◆ PROBLEM REQUIREMENTS: In the passage on forgiveness, where does the writer say the quote about walking away from the hurt has been used as a status?

◆ SUPPLIED PASSAGE:

Forgive And Forget?

“Even though I walk through the darkest valley, I fear no evil; for you are with me.”  Psalm 23:4

More than once I have used the following quote, written by me, as the status on my personal Facebook page:

“Forgiveness means you walk away from the hurt and into the Light.  You leave it in God’s hands and ask Him to send a resolution.  Forgiving someone doesn’t mean subjecting yourself to mistreatment or misery.  It just means you can let go and let God, and then be open to resolution when it presents itself.”

Because of the number of comments it always drew, and because so many of us find it difficult sometimes to forgive others or even ourselves, I wrote and posted the following in order to offer a little more in the way of explanation.  I think it is good to update and re-post it every so often to remind those of us who need it, and to help those who struggle with forgiveness.

First, I truly understand how difficult forgiveness can be.  I know there is no such thing as forgive and forget when there is serious hurt or serious consequences surrounding that which needs to be forgiven.  Also, don’t think that I speak from atop a pillar, never having experienced hurt or deep disappointment in someone.  I have, just as I am sure everyone has.

◆ RECORD EXTRACTS:
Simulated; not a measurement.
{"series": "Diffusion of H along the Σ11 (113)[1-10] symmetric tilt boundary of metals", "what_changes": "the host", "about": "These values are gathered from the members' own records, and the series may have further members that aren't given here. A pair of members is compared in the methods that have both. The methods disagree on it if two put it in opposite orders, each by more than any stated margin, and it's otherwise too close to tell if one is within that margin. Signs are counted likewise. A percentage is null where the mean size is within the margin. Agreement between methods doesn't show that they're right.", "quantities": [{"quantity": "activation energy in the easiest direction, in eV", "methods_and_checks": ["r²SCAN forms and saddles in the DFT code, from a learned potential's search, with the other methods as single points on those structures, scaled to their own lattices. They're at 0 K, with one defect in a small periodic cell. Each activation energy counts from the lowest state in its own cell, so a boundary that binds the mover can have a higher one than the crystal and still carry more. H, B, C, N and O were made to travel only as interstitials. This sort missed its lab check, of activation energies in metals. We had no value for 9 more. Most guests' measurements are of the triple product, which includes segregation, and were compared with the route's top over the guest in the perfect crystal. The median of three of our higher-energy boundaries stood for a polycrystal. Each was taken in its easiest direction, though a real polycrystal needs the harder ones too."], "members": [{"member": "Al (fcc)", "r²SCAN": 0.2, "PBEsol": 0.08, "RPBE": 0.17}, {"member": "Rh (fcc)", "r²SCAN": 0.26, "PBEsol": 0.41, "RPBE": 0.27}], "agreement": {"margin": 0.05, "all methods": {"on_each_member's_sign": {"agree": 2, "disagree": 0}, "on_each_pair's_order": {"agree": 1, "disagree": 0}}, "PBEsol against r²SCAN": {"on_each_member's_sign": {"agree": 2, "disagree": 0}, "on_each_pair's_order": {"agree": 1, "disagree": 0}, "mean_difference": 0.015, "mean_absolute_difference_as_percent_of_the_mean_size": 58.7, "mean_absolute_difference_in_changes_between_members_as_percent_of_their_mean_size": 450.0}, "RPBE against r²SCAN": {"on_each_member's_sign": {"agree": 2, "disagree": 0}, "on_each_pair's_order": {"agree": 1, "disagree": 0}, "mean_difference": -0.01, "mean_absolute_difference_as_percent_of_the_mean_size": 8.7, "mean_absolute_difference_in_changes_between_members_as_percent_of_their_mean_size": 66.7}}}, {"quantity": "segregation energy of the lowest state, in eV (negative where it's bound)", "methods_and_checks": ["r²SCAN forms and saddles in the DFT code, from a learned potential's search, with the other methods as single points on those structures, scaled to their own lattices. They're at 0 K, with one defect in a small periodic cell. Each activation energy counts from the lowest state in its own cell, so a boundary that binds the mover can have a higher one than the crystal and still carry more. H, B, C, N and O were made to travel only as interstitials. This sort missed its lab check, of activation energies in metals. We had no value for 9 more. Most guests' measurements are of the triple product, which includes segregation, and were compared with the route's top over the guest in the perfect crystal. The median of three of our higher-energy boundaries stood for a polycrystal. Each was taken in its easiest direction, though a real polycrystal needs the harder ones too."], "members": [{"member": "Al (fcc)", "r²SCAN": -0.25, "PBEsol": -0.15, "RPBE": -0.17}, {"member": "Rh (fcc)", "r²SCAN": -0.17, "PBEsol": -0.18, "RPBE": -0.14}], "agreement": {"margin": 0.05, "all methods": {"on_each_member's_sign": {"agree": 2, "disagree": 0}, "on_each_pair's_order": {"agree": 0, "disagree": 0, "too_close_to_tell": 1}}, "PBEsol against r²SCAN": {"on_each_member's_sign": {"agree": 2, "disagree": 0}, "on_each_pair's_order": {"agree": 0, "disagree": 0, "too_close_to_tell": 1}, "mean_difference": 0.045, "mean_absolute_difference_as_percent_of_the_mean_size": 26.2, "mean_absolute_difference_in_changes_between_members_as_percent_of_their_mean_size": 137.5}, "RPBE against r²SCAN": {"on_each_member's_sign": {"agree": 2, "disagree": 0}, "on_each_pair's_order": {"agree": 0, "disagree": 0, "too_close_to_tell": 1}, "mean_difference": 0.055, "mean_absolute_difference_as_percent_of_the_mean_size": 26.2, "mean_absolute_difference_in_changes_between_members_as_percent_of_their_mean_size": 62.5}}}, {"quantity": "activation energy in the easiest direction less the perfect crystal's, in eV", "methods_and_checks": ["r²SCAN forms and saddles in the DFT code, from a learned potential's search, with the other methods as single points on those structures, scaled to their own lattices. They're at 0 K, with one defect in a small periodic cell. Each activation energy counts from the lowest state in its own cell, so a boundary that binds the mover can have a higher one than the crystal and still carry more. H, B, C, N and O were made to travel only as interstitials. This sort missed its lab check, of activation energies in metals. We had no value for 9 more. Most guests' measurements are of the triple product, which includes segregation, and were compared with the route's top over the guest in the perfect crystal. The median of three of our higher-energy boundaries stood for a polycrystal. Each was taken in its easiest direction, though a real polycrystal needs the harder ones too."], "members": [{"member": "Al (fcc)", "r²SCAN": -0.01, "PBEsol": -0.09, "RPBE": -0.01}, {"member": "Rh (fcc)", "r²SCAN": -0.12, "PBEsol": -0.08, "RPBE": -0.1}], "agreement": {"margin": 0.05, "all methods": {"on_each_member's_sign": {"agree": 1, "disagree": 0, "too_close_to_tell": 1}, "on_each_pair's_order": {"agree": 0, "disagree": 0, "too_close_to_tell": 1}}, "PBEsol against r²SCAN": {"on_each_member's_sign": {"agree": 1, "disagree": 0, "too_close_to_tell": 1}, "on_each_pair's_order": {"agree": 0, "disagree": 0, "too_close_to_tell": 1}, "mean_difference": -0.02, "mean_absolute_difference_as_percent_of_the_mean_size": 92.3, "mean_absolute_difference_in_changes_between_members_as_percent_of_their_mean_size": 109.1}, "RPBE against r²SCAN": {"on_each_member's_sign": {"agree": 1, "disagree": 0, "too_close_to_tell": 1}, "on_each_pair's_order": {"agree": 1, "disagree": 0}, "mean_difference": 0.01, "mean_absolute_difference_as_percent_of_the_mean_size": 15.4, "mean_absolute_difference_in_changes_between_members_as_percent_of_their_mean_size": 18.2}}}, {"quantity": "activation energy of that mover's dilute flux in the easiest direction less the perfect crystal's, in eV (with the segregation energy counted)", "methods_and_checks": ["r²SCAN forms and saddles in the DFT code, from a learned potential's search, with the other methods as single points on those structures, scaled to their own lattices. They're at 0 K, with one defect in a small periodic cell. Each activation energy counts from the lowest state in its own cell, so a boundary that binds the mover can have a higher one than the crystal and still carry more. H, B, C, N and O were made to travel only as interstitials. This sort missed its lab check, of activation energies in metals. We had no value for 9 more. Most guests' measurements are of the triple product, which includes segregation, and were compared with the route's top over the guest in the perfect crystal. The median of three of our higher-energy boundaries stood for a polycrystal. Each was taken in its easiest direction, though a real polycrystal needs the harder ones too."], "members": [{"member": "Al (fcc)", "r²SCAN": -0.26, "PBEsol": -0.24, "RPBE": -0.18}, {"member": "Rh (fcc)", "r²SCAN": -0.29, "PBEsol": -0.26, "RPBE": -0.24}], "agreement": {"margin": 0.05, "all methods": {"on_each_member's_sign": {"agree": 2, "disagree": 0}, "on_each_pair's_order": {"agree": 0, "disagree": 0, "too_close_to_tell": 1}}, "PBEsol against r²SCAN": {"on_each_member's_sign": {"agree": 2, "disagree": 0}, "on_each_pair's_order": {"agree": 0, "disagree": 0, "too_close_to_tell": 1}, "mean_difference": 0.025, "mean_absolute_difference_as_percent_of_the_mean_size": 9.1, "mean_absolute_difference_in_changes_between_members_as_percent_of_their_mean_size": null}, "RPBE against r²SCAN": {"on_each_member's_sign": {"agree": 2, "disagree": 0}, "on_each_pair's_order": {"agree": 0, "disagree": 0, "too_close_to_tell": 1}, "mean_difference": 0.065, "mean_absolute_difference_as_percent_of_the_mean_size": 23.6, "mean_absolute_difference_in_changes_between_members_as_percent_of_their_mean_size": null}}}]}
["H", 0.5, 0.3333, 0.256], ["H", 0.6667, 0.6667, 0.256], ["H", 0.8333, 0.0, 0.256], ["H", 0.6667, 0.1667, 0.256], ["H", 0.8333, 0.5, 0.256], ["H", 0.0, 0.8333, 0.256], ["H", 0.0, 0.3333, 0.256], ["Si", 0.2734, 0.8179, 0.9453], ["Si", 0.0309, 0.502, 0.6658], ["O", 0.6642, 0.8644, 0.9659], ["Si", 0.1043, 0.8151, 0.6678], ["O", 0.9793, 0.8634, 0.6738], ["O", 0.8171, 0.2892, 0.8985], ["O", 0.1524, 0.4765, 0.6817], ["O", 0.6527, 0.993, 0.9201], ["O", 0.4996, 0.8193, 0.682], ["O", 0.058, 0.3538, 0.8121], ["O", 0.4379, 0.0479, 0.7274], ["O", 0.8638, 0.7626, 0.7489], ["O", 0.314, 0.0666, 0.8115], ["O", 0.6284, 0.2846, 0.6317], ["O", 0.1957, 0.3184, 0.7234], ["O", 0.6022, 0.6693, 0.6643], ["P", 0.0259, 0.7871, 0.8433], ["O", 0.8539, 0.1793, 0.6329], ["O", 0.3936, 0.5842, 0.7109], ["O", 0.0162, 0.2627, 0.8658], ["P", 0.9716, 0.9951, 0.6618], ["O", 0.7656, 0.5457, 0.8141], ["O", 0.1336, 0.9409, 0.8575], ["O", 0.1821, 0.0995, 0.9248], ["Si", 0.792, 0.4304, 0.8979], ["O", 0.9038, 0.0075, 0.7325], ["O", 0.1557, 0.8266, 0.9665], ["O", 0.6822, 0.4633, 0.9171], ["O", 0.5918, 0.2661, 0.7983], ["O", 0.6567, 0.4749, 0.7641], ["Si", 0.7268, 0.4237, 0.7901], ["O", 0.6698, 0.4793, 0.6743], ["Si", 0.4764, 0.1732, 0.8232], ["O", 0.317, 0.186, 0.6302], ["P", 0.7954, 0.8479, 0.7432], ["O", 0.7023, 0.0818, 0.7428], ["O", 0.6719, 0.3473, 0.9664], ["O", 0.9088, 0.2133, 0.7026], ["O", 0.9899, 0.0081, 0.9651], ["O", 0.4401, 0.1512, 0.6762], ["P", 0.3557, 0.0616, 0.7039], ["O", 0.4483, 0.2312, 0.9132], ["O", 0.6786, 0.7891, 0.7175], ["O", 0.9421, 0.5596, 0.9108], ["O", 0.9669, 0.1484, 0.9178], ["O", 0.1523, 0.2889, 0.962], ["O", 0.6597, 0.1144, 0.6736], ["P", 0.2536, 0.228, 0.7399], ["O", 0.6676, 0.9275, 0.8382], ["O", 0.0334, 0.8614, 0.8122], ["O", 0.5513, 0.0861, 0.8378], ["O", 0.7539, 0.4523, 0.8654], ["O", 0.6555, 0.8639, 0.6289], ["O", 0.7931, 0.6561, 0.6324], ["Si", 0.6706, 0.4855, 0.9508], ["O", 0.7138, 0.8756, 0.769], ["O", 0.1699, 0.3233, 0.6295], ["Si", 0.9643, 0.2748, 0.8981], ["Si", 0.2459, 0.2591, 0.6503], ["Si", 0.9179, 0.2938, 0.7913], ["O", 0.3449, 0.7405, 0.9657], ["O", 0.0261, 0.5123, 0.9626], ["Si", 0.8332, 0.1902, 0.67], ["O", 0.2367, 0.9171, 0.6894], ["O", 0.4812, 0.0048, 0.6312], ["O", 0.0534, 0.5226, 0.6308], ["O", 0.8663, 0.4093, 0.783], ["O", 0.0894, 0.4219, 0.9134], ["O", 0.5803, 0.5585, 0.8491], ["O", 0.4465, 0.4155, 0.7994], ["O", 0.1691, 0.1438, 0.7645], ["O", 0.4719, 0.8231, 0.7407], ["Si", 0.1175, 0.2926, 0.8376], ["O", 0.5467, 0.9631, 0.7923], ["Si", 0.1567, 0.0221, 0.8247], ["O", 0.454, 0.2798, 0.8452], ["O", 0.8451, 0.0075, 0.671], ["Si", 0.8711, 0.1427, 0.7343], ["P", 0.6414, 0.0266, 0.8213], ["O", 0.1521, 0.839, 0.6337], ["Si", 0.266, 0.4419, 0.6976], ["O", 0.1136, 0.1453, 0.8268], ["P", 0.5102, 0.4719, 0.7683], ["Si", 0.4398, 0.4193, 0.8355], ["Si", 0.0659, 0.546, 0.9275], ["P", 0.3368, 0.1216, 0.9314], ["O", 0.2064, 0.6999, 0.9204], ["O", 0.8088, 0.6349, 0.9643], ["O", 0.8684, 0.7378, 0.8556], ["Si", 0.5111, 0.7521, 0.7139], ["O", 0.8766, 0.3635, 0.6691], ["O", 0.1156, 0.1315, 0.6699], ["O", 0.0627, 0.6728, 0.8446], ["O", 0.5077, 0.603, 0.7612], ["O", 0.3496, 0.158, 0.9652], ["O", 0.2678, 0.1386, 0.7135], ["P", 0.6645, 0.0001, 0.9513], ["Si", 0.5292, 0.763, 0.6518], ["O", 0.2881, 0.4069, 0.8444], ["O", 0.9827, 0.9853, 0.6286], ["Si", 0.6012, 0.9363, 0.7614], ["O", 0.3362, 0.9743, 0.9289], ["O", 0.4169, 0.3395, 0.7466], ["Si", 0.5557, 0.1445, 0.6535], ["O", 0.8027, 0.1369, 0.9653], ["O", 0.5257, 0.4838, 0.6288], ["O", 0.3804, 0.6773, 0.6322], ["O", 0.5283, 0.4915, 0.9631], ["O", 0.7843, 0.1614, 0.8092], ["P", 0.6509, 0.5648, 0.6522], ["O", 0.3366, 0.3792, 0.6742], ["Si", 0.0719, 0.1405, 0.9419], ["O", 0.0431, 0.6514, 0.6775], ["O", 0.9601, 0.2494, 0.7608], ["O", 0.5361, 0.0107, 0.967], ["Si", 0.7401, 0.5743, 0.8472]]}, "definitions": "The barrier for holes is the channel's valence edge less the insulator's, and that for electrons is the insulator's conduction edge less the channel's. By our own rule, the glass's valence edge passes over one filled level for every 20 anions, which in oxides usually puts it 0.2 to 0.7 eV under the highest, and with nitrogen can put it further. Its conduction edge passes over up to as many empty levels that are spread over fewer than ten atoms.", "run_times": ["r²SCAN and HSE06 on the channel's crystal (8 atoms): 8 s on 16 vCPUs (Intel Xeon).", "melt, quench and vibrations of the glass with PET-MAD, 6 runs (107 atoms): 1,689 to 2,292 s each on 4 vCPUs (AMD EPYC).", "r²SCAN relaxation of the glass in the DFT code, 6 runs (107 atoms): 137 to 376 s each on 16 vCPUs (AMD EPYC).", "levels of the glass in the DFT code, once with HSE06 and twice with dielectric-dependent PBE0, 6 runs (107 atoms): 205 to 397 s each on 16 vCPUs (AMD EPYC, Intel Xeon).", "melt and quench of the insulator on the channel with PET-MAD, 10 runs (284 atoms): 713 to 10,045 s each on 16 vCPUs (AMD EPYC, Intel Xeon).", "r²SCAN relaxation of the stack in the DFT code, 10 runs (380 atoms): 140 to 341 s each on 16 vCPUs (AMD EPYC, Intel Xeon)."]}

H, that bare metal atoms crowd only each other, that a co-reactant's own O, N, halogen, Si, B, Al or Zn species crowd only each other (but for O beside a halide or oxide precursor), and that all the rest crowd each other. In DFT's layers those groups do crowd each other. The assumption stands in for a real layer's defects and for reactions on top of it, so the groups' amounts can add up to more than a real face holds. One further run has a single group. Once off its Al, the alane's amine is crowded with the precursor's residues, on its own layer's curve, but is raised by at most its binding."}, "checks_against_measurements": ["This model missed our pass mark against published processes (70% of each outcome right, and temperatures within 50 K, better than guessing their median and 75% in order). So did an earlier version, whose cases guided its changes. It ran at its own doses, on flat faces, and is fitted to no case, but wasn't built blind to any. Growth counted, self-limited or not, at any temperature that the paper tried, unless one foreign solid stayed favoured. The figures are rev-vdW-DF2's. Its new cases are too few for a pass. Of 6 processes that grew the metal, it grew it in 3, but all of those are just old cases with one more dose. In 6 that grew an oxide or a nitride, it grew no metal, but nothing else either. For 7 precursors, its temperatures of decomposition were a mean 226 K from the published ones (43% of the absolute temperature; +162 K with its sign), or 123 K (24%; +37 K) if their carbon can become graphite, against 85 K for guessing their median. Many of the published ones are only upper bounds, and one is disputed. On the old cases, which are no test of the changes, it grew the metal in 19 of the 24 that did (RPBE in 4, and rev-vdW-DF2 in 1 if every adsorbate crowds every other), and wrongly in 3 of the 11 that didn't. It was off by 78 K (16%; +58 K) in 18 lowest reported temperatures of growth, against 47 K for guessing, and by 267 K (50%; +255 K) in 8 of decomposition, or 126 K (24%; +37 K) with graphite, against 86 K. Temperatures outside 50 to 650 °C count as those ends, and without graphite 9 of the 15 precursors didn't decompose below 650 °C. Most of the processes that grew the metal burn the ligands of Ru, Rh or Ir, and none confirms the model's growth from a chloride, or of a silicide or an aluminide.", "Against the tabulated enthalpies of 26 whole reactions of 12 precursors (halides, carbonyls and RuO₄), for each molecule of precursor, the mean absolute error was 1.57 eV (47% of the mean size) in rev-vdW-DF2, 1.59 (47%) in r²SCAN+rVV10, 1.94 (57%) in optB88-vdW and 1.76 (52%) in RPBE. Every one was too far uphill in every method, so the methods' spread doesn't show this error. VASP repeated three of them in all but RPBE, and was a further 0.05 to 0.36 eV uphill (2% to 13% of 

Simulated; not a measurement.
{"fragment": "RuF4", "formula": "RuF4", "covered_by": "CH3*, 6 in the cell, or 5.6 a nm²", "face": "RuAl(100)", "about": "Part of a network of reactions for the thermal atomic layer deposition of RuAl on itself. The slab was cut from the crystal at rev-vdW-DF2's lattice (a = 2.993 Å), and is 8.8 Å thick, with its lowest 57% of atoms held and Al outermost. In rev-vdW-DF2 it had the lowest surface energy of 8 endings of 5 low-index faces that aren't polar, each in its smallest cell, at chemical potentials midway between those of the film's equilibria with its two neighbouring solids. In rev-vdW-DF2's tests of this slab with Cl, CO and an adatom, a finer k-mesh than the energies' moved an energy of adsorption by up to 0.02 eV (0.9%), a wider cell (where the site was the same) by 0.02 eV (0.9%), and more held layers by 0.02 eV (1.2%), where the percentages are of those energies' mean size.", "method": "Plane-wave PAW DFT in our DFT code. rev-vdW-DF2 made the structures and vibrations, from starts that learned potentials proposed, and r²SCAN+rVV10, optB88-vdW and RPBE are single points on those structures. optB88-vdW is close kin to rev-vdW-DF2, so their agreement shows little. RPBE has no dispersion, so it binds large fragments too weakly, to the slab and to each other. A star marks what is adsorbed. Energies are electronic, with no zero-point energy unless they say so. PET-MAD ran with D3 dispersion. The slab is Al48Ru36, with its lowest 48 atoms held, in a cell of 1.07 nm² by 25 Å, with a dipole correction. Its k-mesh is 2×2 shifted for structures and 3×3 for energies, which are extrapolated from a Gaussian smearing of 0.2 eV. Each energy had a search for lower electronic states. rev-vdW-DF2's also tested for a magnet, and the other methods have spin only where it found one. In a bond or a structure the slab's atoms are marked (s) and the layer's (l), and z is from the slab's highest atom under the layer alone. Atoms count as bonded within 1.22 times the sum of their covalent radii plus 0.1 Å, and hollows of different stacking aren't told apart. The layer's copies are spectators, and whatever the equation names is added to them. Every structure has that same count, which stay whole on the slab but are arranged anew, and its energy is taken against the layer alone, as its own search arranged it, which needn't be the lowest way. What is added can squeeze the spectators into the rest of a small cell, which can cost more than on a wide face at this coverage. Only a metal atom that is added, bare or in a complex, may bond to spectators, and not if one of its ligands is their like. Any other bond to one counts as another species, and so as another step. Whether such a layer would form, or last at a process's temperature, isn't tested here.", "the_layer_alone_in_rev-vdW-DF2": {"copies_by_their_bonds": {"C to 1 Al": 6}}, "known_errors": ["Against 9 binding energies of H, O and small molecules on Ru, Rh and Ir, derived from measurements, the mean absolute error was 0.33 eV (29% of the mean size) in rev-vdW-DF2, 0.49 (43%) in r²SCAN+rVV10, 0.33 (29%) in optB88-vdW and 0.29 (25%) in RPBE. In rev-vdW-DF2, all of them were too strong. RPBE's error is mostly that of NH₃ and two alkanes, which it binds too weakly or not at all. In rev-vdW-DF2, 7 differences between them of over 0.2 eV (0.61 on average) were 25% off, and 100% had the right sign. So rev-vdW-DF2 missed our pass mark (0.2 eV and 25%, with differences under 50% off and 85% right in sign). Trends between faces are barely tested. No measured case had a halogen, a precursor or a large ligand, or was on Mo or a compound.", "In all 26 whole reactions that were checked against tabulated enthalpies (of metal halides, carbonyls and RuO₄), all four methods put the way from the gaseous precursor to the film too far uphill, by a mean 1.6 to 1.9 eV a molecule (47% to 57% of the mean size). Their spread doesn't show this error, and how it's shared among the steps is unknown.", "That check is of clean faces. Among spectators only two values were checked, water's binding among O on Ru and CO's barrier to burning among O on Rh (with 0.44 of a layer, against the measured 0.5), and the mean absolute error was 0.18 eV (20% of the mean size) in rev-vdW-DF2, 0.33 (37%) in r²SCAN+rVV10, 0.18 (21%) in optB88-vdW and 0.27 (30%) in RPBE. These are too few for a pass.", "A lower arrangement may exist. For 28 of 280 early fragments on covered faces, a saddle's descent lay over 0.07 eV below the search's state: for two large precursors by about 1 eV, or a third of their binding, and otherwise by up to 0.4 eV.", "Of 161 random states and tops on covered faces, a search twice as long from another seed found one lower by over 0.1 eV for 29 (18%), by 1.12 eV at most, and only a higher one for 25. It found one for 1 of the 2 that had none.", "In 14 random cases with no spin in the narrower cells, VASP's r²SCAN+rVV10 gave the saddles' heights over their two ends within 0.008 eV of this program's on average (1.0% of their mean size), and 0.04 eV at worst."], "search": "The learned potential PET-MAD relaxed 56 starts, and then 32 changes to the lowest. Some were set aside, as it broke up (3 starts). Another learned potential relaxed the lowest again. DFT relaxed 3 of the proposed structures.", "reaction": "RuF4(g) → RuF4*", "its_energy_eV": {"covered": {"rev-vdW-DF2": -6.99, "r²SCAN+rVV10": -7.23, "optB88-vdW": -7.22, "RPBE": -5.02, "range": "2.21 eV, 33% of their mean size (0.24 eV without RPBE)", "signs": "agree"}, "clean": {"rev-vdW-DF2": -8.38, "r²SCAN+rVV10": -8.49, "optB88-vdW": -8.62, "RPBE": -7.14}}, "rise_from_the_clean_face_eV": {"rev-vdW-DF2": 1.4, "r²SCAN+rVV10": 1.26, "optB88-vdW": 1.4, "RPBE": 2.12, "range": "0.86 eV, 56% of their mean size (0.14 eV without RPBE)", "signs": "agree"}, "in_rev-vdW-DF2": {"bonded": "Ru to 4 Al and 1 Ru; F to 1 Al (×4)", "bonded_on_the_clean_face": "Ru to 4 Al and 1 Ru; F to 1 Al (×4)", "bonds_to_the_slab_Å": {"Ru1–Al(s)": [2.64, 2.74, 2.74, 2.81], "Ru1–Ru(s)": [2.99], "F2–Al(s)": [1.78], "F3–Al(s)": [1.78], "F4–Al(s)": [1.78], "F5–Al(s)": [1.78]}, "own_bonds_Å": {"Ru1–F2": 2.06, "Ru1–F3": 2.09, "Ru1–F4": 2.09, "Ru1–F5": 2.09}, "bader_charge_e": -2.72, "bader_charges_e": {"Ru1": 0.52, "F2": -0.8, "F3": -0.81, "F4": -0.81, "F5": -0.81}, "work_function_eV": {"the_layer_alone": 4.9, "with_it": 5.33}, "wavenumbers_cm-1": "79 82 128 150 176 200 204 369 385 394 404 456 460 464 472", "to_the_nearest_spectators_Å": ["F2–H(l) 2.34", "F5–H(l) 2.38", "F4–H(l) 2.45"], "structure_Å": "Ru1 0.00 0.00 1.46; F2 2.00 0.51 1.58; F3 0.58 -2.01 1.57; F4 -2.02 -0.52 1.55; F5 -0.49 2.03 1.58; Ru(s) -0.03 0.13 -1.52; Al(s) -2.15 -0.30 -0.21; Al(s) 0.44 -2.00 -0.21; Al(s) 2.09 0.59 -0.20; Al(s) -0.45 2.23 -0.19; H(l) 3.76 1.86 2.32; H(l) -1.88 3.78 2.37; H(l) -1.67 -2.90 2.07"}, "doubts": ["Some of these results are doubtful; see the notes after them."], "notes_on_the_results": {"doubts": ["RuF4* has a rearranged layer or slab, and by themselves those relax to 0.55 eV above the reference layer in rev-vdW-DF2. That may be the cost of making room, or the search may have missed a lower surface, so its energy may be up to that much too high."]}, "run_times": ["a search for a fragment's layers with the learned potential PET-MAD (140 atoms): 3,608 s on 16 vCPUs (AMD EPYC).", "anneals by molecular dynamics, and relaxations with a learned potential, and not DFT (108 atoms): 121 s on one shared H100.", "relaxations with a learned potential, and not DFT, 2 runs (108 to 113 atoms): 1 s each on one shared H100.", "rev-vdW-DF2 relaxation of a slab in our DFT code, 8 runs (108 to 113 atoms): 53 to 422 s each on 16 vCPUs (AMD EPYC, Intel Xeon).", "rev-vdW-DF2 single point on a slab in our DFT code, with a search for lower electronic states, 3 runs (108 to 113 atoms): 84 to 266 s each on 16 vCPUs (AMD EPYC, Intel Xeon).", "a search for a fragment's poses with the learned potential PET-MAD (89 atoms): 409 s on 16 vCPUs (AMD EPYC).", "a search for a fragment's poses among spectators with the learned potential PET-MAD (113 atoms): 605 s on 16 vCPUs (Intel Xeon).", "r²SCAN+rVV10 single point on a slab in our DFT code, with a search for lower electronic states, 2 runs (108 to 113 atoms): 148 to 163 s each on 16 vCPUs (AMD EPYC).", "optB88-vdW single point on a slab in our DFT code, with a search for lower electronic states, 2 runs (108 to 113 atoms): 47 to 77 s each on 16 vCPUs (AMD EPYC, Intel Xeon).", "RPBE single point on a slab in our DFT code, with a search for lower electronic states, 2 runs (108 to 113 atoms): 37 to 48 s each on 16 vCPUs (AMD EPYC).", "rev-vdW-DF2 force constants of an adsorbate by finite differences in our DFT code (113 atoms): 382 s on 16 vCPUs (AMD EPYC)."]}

◆ RESULT: On the writer's personal Facebook page.